The subsetFun method will directly select all the ORFs containing the requested functions. By default, functions are searched for by string matching against all the functional annotations. By default SqueezeMeta uses KEGG [20], COG [21] and PFAM [22], but also allows users to include additional custom databases. Users can also search within the KEGG and COG functional hierarchies (e.g. “Phenylalanine, Tyrosine and Tryptophan biosynthesis”). Finally, users can search for functions using regular expressions instead of string matching by adding the parameter fixed = F.
Figure generation
Heatmaps and barplots are generated using ggplot2. We also use KronaTools [23] for generating Krona charts, and pathview [24] for generating annotated KEGG pathway maps.
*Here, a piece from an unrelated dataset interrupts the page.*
According to r²SCAN+rVV10, C₄H₁₄Cl₄HgN₂ in P2₁/c has a mean Bader charge (N) of -1.13 e, a mean Bader charge (H) of 0.23 e, a mean Bader charge (Hg) of 0.92 e, a mean Bader charge (C) of 0.15 e and a mean Bader charge (Cl) of -0.63 e.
Calculated properties

Calculations on a two-dimensional (2D) nanosheet of IrO2 (iridium oxide) (double layer, interlayer rotation 180°, O over a subsurface O site) with rev-vdW-DF2 yield an electronic density of states near the Fermi level (within about 0.2 eV) of 0.875 states/eV per atom and an interlayer binding energy of the bilayer of 0.331 J m-2. With PBEsol+SOC, we obtain for NbPbSi2C2Sn2 in Pm (1 + 1 superlattice) (remark: doubtful: it includes the strain energy of another functional's geometry) a formation energy from the elements of 0.25 eV atom⁻¹. With PBE, we obtain for wurtzite aluminum arsenide a formation energy from the elements of -0.48 eV atom⁻¹. In experiments on AlAs (zincblende, F-43m), the formation enthalpy is -116.3 kJ/mol, or -0.6027 eV/atom (300 K). Calculations on a two-dimensional (2D) nanosheet of GeC (germanium carbide) (2L, parallel orientation, C eclipsing C) with rev-vdW-DF2 yield a conduction band minimum below the vacuum level of 3.55 eV.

Anvi’o plots were generated with anvi’o version 6.1 [6].
Multivariate and differential abundance analyses
Multivariate analysis was performed using the metaMDS and adonis functions from vegan version 2.5.6 [9]. Differential abundance analysis was performed with DESeq2 version 1.24.0 [8] using an adjusted p-value cutoff of 0.05. DESeq2 was chosen in this study as it was shown to have a good precision/recall balance in simulated datasets with 5 and 10, replicates per group [25], which is close to our 8 replicates per cohort.
Computational resources
All tests were ran in a server with a 24-core Intel Xeon E5–2620 v2 CPU at 2.10GHz / core and 256 Gb of RAM, using 12 processors. Under these conditions, SqueezeMeta (including assembly, annotation and binning of the 16 samples) ran in 113 h (c.a. 4 days and a half). Loading results into SQMtools took only a few minutes. Loading results into anvi’o took an additional 130 h (c.a. 5 days and a half).
Alternatively, we were also capable of running SqueezeMeta on the 16 samples in a laptop with an 8-core Intel Core i7 8750H CPU at 2.20 GHz / core, 16 Gb of RAM, and an extra 16 Gb of swap memory in a SSD disk. The process took 80 h. Results were loaded in SQMtools as described above, but we were unable to load them into anvi’o as the system ran out of memory, making the anvi-profile script to eventually stall.